Problem A.
According to the article on the TCU and Kansas basketball game, which official called the technical on Cheadle?
Problem B.
Decide whether each statement agrees with the article on the TCU and Kansas basketball game, answering yes or no and quoting the deciding words: (i) TCU made 21 free throws over the afternoon. (ii) Coach Brandon Schneider said he saw the play that led to the technical. (iii) Alix missed one of her technical free throws.
[Text provided]
Monday, February 6, 2017

TCU tops Kansas, 80-68

Kansas guard Chayla Cheadle (22) drives between defenders in the Jayhawks’ game against TCU, Sunday in Allen Fieldhouse.

Kansas guard Chayla Cheadle (22) drives between defenders in the Jayhawks’ game against TCU, Sunday in Allen Fieldhouse.


Junior guard Chayla Cheadle didn’t even try to plead her case. She merely gave the official a puzzled look.

In the third quarter on Sunday, Cheadle was hit with a technical on a dead ball play. The sequence turned into a six-point swing in a matter of seconds for TCU, which proved to be detrimental as the Kansas women’s basketball team fell, 80-68, at Allen Fieldhouse. The Jayhawks are now 1-11 in Big 12 play, including a series sweep by the Horned Frogs.

“They had the technical, which was strange. I’ll have to look at that, I didn’t really understand it,” Kansas coach Brandon Schneider said. “Not saying we didn’t deserve it but I didn’t see the play. I thought the big difference in the third quarter was they just lived at the free throw line.”

For the afternoon, TCU went 21-of-25 at the free-throw line, including an 11-of-13 clip during the third quarter. But it was the 4-of-4 effort in a single possession that haunts KU the most after its 16th loss of the season.

Following a layup by TCU junior AJ Alix (25 points) at the 6:41 mark in the third period, the visiting team quickly jumped into its full court pressure defense. It was there that Alix sat with her back turned to the baseline, hovering over the ball.

Cheadle, the in-bounder, noticed the ball wasn’t going to roll to her so she proceeded to walk up and grab it. She pushed Alix in attempt to reach down to grab the ball, and the official, Amy Bonner, wasted no time hitting her with the technical. Cheadle was left confused while the Horned Frogs rejoiced.

Though, Schneider didn’t see it from his viewpoint, he had an easy solution to not getting that call again.

“Make the officials go get the ball, that’s all I know,” Schneider said. “If you can’t go get the ball, I guess go make the officials get it.”

Alix knocked down both her technical free throw attempts to give TCU a 45-38 lead. On the impending inbound play, Alix received the pass on the baseline, where she was fouled on a jump shot by sophomore Kylee Kopatich.

The team’s leading scorer netted both the free throws to increase their advantage to nine at the 6:32 mark. It capped an 8-0 run, sparked by six points in nine seconds, to give the Horned Frogs their largest lead at that moment.
[/Text provided]
[Given entries]
Relaxed structures from a DFT study of the reaction N-H* + ZnEt2 → N-ZnEt* + C2H6 (first ligand exchange) on AlN(10-10), with one NH2 on each top Al and one H on each top N

They can include metastable forms and reference structures, such as a clean host or a free molecule. Learned potentials proposed many of the starting structures, and made any amorphous part.

A slab (Al48C2H40N60Zn), relaxed in r2SCAN+rVV10 with the first 72 atoms held:
151
Lattice="10.556 0 0 -4.6852 8.7729 0 0 0 30" pbc="T T F"
H 1.182 0.505 6
H 3.919 1.971 6
H 6.657 3.428 6
H -1.161 4.895 6
H 1.577 6.352 6
H 4.315 7.818 6
H 2.739 0.37 6.476
H 5.476 1.83 6.475
H 8.215 3.294 6.476
H 0.396 4.754 6.476
H 3.135 6.218 6.476
H 5.872 7.679 6.476
N 1.778 0.233 6.77
N 4.515 1.695 6.77
N 7.253 3.156 6.771
N -0.566 4.62 6.77
N 2.173 6.081 6.771
N 4.91 7.544 6.77
H 8.093 1.277 7.665
H 0.274 2.738 7.665
H 3.012 4.201 7.665
H 5.75 5.662 7.665
H -2.068 7.125 7.665
H 0.67 8.586 7.665
Al 1.391 0.721 8.49
Al 4.128 2.183 8.49
Al 6.866 3.645 8.49
Al -0.952 5.107 8.49
Al 1.786 6.569 8.49
Al 4.524 8.031 8.49
N 8.298 0.921 8.607
N 0.48 2.384 8.607
N 3.218 3.846 8.607
N 5.956 5.308 8.607
N -1.863 6.77 8.607
N 0.875 8.232 8.607
N 3.023 0.95 9.423
N 5.761 2.412 9.423
N -2.057 3.875 9.423
N 0.681 5.337 9.423
N 3.418 6.799 9.423
N -4.4 8.261 9.423
Al 6.633 0.752 9.457
Al 9.371 2.214 9.457
Al 1.553 3.676 9.457
Al 4.29 5.138 9.457
Al 7.028 6.6 9.457
Al -0.79 8.062 9.457
Al 0.003 0.001 11.213
N 6.924 0.212 11.232
Al 2.741 1.463 11.213
N -0.894 1.674 11.232
Al 5.479 2.925 11.213
N 1.843 3.136 11.232
Al -2.339 4.387 11.213
N 4.581 4.598 11.232
Al 0.398 5.849 11.213
N -3.237 6.06 11.232
Al 3.136 7.311 11.213
N -0.499 7.522 11.232
Al 5.278 0.001 12.131
N 1.648 0.213 12.116
Al 8.016 1.463 12.131
N 4.386 1.676 12.116
Al 0.198 2.925 12.131
N 7.124 3.138 12.116
Al 2.936 4.387 12.131
N -0.694 4.6 12.116
Al 5.673 5.849 12.131
N 2.043 6.062 12.116
Al -2.145 7.311 12.131
N 4.781 7.524 12.116
Al 1.375 0.734 13.909
N 8.292 0.941 13.918
Al 4.109 2.192 13.91
N 0.473 2.404 13.917
Al 6.845 3.657 13.906
N 3.213 3.866 13.921
Al -0.972 5.12 13.903
N 5.951 5.33 13.92
Al 1.767 6.581 13.904
N -1.869 6.792 13.92
Al 4.505 8.043 13.904
N 0.869 8.254 13.921
Al 6.645 0.733 14.821
N 3.014 0.949 14.816
Al 9.382 2.192 14.815
N 5.758 2.409 14.806
Al 1.566 3.648 14.818
N -2.064 3.869 14.803
Al 4.308 5.111 14.822
N 0.676 5.327 14.798
Al -3.515 6.579 14.821
N 3.417 6.789 14.799
Al -0.78 8.048 14.822
N -4.403 8.256 14.805
Al -0.006 0.026 16.576
N 6.922 0.213 16.608
Al 2.772 1.492 16.616
N 9.656 1.673 16.605
Al 5.453 2.91 16.597
N 1.833 3.131 16.612
Al -2.356 4.413 16.573
N 4.577 4.583 16.619
Al 0.383 5.88 16.566
N 7.303 6.059 16.616
Al 3.125 7.34 16.568
N -0.514 7.522 16.606
N 1.66 0.204 17.439
N 7.142 3.12 17.435
N -0.684 4.591 17.417
N 2.057 6.046 17.405
N 4.796 7.506 17.42
Al 8.023 1.433 17.54
N 4.408 1.661 17.486
Al 0.184 2.911 17.525
Al 2.924 4.378 17.501
Al 5.661 5.825 17.544
Al -2.144 7.288 17.539
Al 0.583 8.767 17.539
H 1.876 6.439 18.34
H 1.503 0.517 18.401
H 6.998 3.462 18.39
H -0.876 4.972 18.354
H 4.603 7.884 18.357
N 0.824 8.056 19.221
N 8.248 0.824 19.252
N 0.361 2.453 19.3
N 3.022 3.807 19.274
N 5.83 5.35 19.303
N -1.946 6.696 19.261
Zn 4.378 2.241 19.365
H 2.155 3.328 19.547
H 0.173 7.323 19.486
H 7.574 0.134 19.565
H -0.089 1.589 19.584
H -2.662 6.046 19.572
H 5.445 4.516 19.723
H 8.406 1.464 20.018
H 0.097 3.142 19.996
H 3.241 4.492 19.987
H 5.864 6.054 20.028
H -1.759 7.333 20.024
H 0.945 8.651 20.029
H 6.082 1.586 21.217
C 5.088 2.043 21.182
H 5.213 3.045 21.61
H 4.006 0.213 21.707
H 3.107 1.683 22.043
C 4.109 1.245 22.056
H 4.425 1.196 23.103

A slab (Al48C2H40N60Zn), relaxed in r2SCAN+rVV10 with the first 72 atoms held:
151
Lattice="10.556 0 0 -4.6852 8.7729 0 0 0 30" pbc="T T F"
H 1.182 0.505 6
H 3.919 1.971 6
H 6.657 3.428 6
H -1.161 4.895 6
H 1.577 6.352 6
H 4.315 7.818 6
H 2.739 0.37 6.476
H 5.476 1.83 6.475
H 8.215 3.294 6.476
H 0.396 4.754 6.476
H 3.135 6.218 6.476
H 5.872 7.679 6.476
N 1.778 0.233 6.77
N 4.515 1.695 6.77
N 7.253 3.156 6.771
N -0.566 4.62 6.77
N 2.173 6.081 6.771
N 4.91 7.544 6.77
H 8.093 1.277 7.665
H 0.274 2.738 7.665
H 3.012 4.201 7.665
H 5.75 5.662 7.665
H -2.068 7.125 7.665
H 0.67 8.586 7.665
Al 1.391 0.721 8.49
Al 4.128 2.183 8.49
Al 6.866 3.645 8.49
Al -0.952 5.107 8.49
Al 1.786 6.569 8.49
Al 4.524 8.031 8.49
N 8.298 0.921 8.607
N 0.48 2.384 8.607
N 3.218 3.846 8.607
N 5.956 5.308 8.607
N -1.863 6.77 8.607
N 0.875 8.232 8.607
N 3.023 0.95 9.423
N 5.761 2.412 9.423
N -2.057 3.875 9.423
N 0.681 5.337 9.423
N 3.418 6.799 9.423
N -4.4 8.261 9.423
Al 6.633 0.752 9.457
Al 9.371 2.214 9.457
Al 1.553 3.676 9.457
Al 4.29 5.138 9.457
Al 7.028 6.6 9.457
Al -0.79 8.062 9.457
Al 0.003 0.001 11.213
N 6.924 0.212 11.232
Al 2.741 1.463 11.213
N -0.894 1.674 11.232
Al 5.479 2.925 11.213
N 1.843 3.136 11.232
Al -2.339 4.387 11.213
N 4.581 4.598 11.232
Al 0.398 5.849 11.213
N -3.237 6.06 11.232
Al 3.136 7.311 11.213
N -0.499 7.522 11.232
Al 5.278 0.001 12.131
N 1.648 0.213 12.116
Al 8.016 1.463 12.131
N 4.386 1.676 12.116
Al 0.198 2.925 12.131
N 7.124 3.138 12.116
Al 2.936 4.387 12.131
N -0.694 4.6 12.116
Al 5.673 5.849 12.131
N 2.043 6.062 12.116
Al -2.145 7.311 12.131
N 4.781 7.524 12.116
Al 1.373 0.733 13.909
N 8.294 0.946 13.92
Al 4.108 2.192 13.912
N 0.476 2.405 13.92
Al 6.841 3.654 13.909
N 3.215 3.867 13.92
Al -0.974 5.117 13.903
N 5.954 5.331 13.917
Al 1.764 6.579 13.903
N -1.865 6.793 13.918
Al 4.503 8.044 13.902
N 0.872 8.255 13.92
Al 6.645 0.739 14.821
N 3.013 0.946 14.815
Al -1.169 2.194 14.821
N 5.75 2.41 14.817
Al 1.571 3.648 14.822
N 8.489 3.865 14.804
Al 4.312 5.115 14.816
N 0.673 5.323 14.797
Al -3.51 6.582 14.814
N 3.414 6.789 14.795
Al -0.776 8.048 14.821
N -4.407 8.255 14.802
Al -0.008 0.025 16.574
N 6.933 0.227 16.606
Al 2.769 1.475 16.615
N -0.882 1.685 16.615
Al 5.434 2.912 16.617
N 1.86 3.132 16.619
Al 8.198 4.407 16.575
N 4.593 4.603 16.609
Al 0.374 5.875 16.564
N -3.232 6.065 16.602
Al 3.115 7.342 16.561
N -0.5 7.529 16.606
N 1.651 0.185 17.438
N 7.124 3.121 17.439
N -0.688 4.574 17.417
N 2.044 6.046 17.391
N 4.78 7.508 17.415
Al 5.289 0 17.542
Al 8.037 1.45 17.537
N 4.39 1.652 17.511
Al 0.224 2.918 17.541
Al 2.945 4.399 17.489
Al 5.692 5.851 17.523
Al -2.126 7.29 17.54
H 1.818 6.41 18.329
H 1.438 0.515 18.386
H 6.956 3.425 18.401
H -0.898 4.946 18.354
H 4.568 7.873 18.353
N -1.743 6.748 19.244
N 1.057 8.139 19.215
N 8.408 0.959 19.261
N 0.557 2.459 19.287
N 3.333 4.026 19.268
N 5.966 5.444 19.297
Zn 4.099 2.082 19.413
H 2.026 8.304 19.476
H 9.355 1.127 19.583
H 4.198 4.496 19.556
H 6.93 5.317 19.585
H -0.795 6.915 19.566
H 1.49 2.528 19.668
H 7.779 1.16 20.028
H -0.075 2.75 20.021
H 2.633 4.223 19.974
H 5.551 6.051 19.995
H -2.369 6.946 20.011
H 0.503 8.397 20.02
C 4.219 1.613 21.317
H -1.312 8.372 21.435
H 2.181 0.869 21.627
H 5.237 1.286 21.559
H 4.087 2.564 21.847
C 3.213 0.593 21.862
H 3.279 0.488 22.95

A slab (Al48C2H40N60Zn), relaxed in r2SCAN+rVV10 with the first 72 atoms held:
151
Lattice="10.556 0 0 -4.6852 8.7729 0 0 0 30" pbc="T T F"
H 1.182 0.505 6
H 3.92 1.971 6
H 6.657 3.428 6
H -1.161 4.895 6
H 1.577 6.352 6
H 4.315 7.818 6
H 2.739 0.37 6.476
H 5.476 1.83 6.475
H 8.215 3.294 6.476
H 0.396 4.754 6.476
H 3.135 6.218 6.476
H 5.872 7.679 6.476
N 1.778 0.233 6.77
N 4.515 1.695 6.77
N 7.253 3.156 6.77
N -0.566 4.62 6.77
N 2.173 6.081 6.771
N 4.91 7.544 6.77
H 8.093 1.277 7.665
H 0.274 2.738 7.665
H 3.012 4.201 7.665
H 5.75 5.662 7.665
H -2.068 7.125 7.665
H 0.67 8.586 7.665
Al 1.391 0.721 8.49
Al 4.128 2.183 8.49
Al 6.866 3.645 8.49
Al -0.952 5.107 8.49
Al 1.786 6.569 8.49
Al 4.524 8.031 8.49
N 8.298 0.921 8.608
N 0.48 2.384 8.607
N 3.218 3.846 8.607
N 5.956 5.308 8.607
N -1.863 6.77 8.607
N 0.875 8.232 8.607
N 3.023 0.95 9.423
N 5.761 2.412 9.423
N -2.057 3.875 9.423
N 0.681 5.337 9.423
N 3.418 6.799 9.423
N -4.4 8.261 9.423
Al 6.633 0.752 9.457
Al 9.371 2.214 9.457
Al 1.553 3.676 9.457
Al 4.29 5.138 9.457
Al 7.028 6.6 9.457
Al -0.79 8.062 9.457
Al 0.003 0.001 11.213
N 6.924 0.212 11.232
Al 2.741 1.463 11.213
N -0.894 1.674 11.232
Al 5.479 2.925 11.213
N 1.844 3.136 11.232
Al -2.339 4.387 11.213
N 4.581 4.598 11.232
Al 0.398 5.849 11.213
N -3.237 6.06 11.232
Al 3.136 7.311 11.213
N -0.499 7.522 11.232
Al 5.278 0.001 12.131
N 1.648 0.214 12.116
Al 8.016 1.463 12.131
N 4.386 1.676 12.116
Al 0.198 2.925 12.131
N 7.124 3.138 12.116
Al 2.936 4.387 12.131
N -0.694 4.6 12.116
Al 5.673 5.849 12.131
N 2.043 6.062 12.116
Al -2.145 7.311 12.131
N 4.781 7.524 12.116
Al 1.369 0.733 13.903
N 8.295 0.945 13.921
Al 4.109 2.195 13.907
N 0.476 2.408 13.92
Al 6.847 3.654 13.911
N 3.214 3.868 13.921
Al -0.977 5.116 13.909
N 5.953 5.329 13.921
Al 1.764 6.579 13.904
N -1.864 6.794 13.918
Al 4.502 8.042 13.904
N 0.873 8.255 13.918
Al 6.648 0.736 14.822
N 3.016 0.944 14.803
Al -1.173 2.201 14.822
N 5.75 2.406 14.809
Al 1.569 3.657 14.821
N -2.068 3.873 14.817
Al 4.309 5.111 14.822
N 0.67 5.328 14.804
Al -3.506 6.577 14.818
N 3.411 6.786 14.799
Al -0.772 8.044 14.815
N -4.405 8.251 14.797
Al 10.538 0.03 16.565
N 6.925 0.217 16.609
Al 2.728 1.489 16.574
N -0.885 1.688 16.607
Al 5.505 2.936 16.604
N 1.855 3.148 16.614
Al 8.171 4.375 16.618
N 4.599 4.594 16.619
Al 0.379 5.87 16.575
N -3.225 6.067 16.611
Al 3.115 7.336 16.567
N -0.494 7.529 16.605
N 1.647 0.199 17.416
N 4.389 1.649 17.438
N -0.695 4.584 17.439
N 2.048 6.039 17.416
N 4.784 7.503 17.401
Al 8.027 1.467 17.542
Al 0.218 2.912 17.538
N 7.123 3.113 17.496
Al 2.961 4.384 17.538
Al 5.687 5.856 17.498
Al -2.126 7.316 17.524
Al 0.614 8.751 17.543
H 4.556 7.876 18.335
H 1.436 0.569 18.353
H 4.181 1.969 18.39
H -0.865 4.887 18.401
H 1.84 6.409 18.354
N 8.485 0.85 19.216
N 0.995 8.21 19.25
N 0.597 2.419 19.259
N 3.268 3.953 19.293
N 6.1 5.465 19.273
N -1.851 6.913 19.299
Zn 6.686 3.48 19.384
H 9.453 1.001 19.483
H 6.985 5.917 19.536
H 1.541 2.623 19.576
H -0.885 6.795 19.586
H 1.942 8.381 19.57
H 4.194 3.928 19.696
H 7.922 1.066 20.028
H -0.034 2.609 20.026
H 2.647 4.298 20.015
H 5.419 5.687 19.991
H -2.271 7.523 19.993
H 0.373 8.421 20.018
H 5.919 1.782 21.13
C 6.461 2.733 21.186
H 7.454 2.48 21.578
H 4.746 3.922 21.848
C 5.765 3.68 22.166
H 6.303 4.628 22.259
H 5.685 3.256 23.172

A slab (Al48C2H40N60Zn), relaxed in r2SCAN+rVV10 with the first 72 atoms held:
151
Lattice="10.556 0 0 -4.6852 8.7729 0 0 0 30" pbc="T T F"
H 1.182 0.505 6
H 3.92 1.971 6
H 6.657 3.428 6
H -1.161 4.895 6
H 1.577 6.352 6
H 4.315 7.818 6
H 2.739 0.37 6.476
H 5.476 1.83 6.475
H 8.215 3.294 6.476
H 0.396 4.754 6.476
H 3.135 6.218 6.476
H 5.872 7.679 6.476
N 1.778 0.233 6.77
N 4.515 1.695 6.77
N 7.253 3.156 6.77
N -0.566 4.62 6.77
N 2.173 6.081 6.771
N 4.91 7.544 6.77
H 8.093 1.277 7.665
H 0.274 2.738 7.665
H 3.012 4.201 7.665
H 5.75 5.662 7.665
H -2.068 7.125 7.665
H 0.67 8.586 7.665
Al 1.391 0.721 8.49
Al 4.128 2.183 8.49
Al 6.866 3.645 8.49
Al -0.952 5.107 8.49
Al 1.786 6.569 8.49
Al 4.524 8.031 8.49
N 8.298 0.921 8.608
N 0.48 2.384 8.607
N 3.218 3.846 8.607
N 5.956 5.308 8.607
N -1.863 6.77 8.607
N 0.875 8.232 8.607
N 3.023 0.95 9.423
N 5.761 2.412 9.423
N -2.057 3.875 9.423
N 0.681 5.337 9.423
N 3.418 6.799 9.423
N -4.4 8.261 9.423
Al 6.633 0.752 9.457
Al 9.371 2.214 9.457
Al 1.553 3.676 9.457
Al 4.29 5.138 9.457
Al 7.028 6.6 9.457
Al -0.79 8.062 9.457
Al 0.003 0.001 11.213
N 6.924 0.212 11.232
Al 2.741 1.463 11.213
N -0.894 1.674 11.232
Al 5.479 2.925 11.213
N 1.844 3.136 11.232
Al -2.339 4.387 11.213
N 4.581 4.598 11.232
Al 0.398 5.849 11.213
N -3.237 6.06 11.232
Al 3.136 7.311 11.213
N -0.499 7.522 11.232
Al 5.278 0.001 12.131
N 1.648 0.214 12.116
Al 8.016 1.463 12.131
N 4.386 1.676 12.116
Al 0.198 2.925 12.131
N 7.124 3.138 12.116
Al 2.936 4.387 12.131
N -0.694 4.6 12.116
Al 5.673 5.849 12.131
N 2.043 6.062 12.116
Al -2.145 7.311 12.131
N 4.781 7.524 12.116
Al 1.371 0.734 13.905
N 8.293 0.944 13.92
Al 4.108 2.194 13.904
N 0.473 2.406 13.921
Al 6.848 3.657 13.904
N 3.21 3.867 13.92
Al -0.967 5.122 13.91
N 5.95 5.328 13.918
Al 1.766 6.578 13.911
N -1.87 6.791 13.918
Al 4.502 8.044 13.905
N 0.87 8.252 13.92
Al 6.649 0.725 14.819
N 3.019 0.941 14.8
Al 9.384 2.193 14.822
N 5.758 2.402 14.798
Al 1.562 3.662 14.823
N -2.059 3.869 14.803
Al 4.302 5.119 14.82
N 0.673 5.337 14.82
Al 7.04 6.58 14.815
N 3.417 6.796 14.805
Al -0.776 8.034 14.821
N -4.408 8.256 14.805
Al -0.011 0.03 16.576
N 6.92 0.197 16.612
Al 2.728 1.492 16.57
N 9.644 1.672 16.618
Al 5.465 2.953 16.566
N 1.829 3.134 16.607
Al -2.347 4.415 16.573
N 4.576 4.599 16.607
Al 0.432 5.882 16.624
N 7.313 6.062 16.603
Al 3.109 7.298 16.593
N -0.509 7.519 16.614
N 1.659 0.206 17.421
N 4.403 1.657 17.411
N 7.134 3.127 17.411
N -0.684 4.591 17.439
N 4.8 7.509 17.439
Al 7.994 1.447 17.539
Al 0.198 2.902 17.542
Al 2.921 4.385 17.536
Al 5.683 5.814 17.536
N 2.069 6.052 17.492
Al -2.158 7.299 17.527
Al 0.589 8.759 17.51
H 4.228 2.047 18.347
H 6.935 3.509 18.346
H 1.455 0.59 18.355
H -0.838 4.901 18.402
H 4.666 7.804 18.409
N 3.149 3.681 19.221
N 5.9 5.193 19.244
N 8.051 1.092 19.322
N 0.393 2.303 19.263
N -1.988 6.839 19.301
N 0.692 8.175 19.278
Zn 2.132 6.701 19.361
H 2.538 2.914 19.479
H -0.418 1.78 19.586
H 5.201 4.523 19.55
H -2.423 5.969 19.587
H -0.175 7.707 19.565
H 8.13 0.225 19.829
H 5.627 0.096 19.972
H 7.91 1.831 19.997
H 0.649 2.943 20.004
H 3.252 4.264 20.039
H 6.08 5.818 20.018
H -2.257 7.525 19.997
H 4.156 7.256 20.822
C 3.159 6.853 21.047
H 4.047 4.939 21.64
H 2.637 7.66 21.578
C 3.328 5.675 22.011
H 2.389 5.146 22.193
H 3.705 5.999 22.987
[/Given entries]
Reply A.
Amy Bonner

Reply B.
(i) Yes: "TCU went 21-of-25 at the free-throw line". (ii) No: "I didn’t see the play". (iii) No: "Alix knocked down both her technical free throw attempts".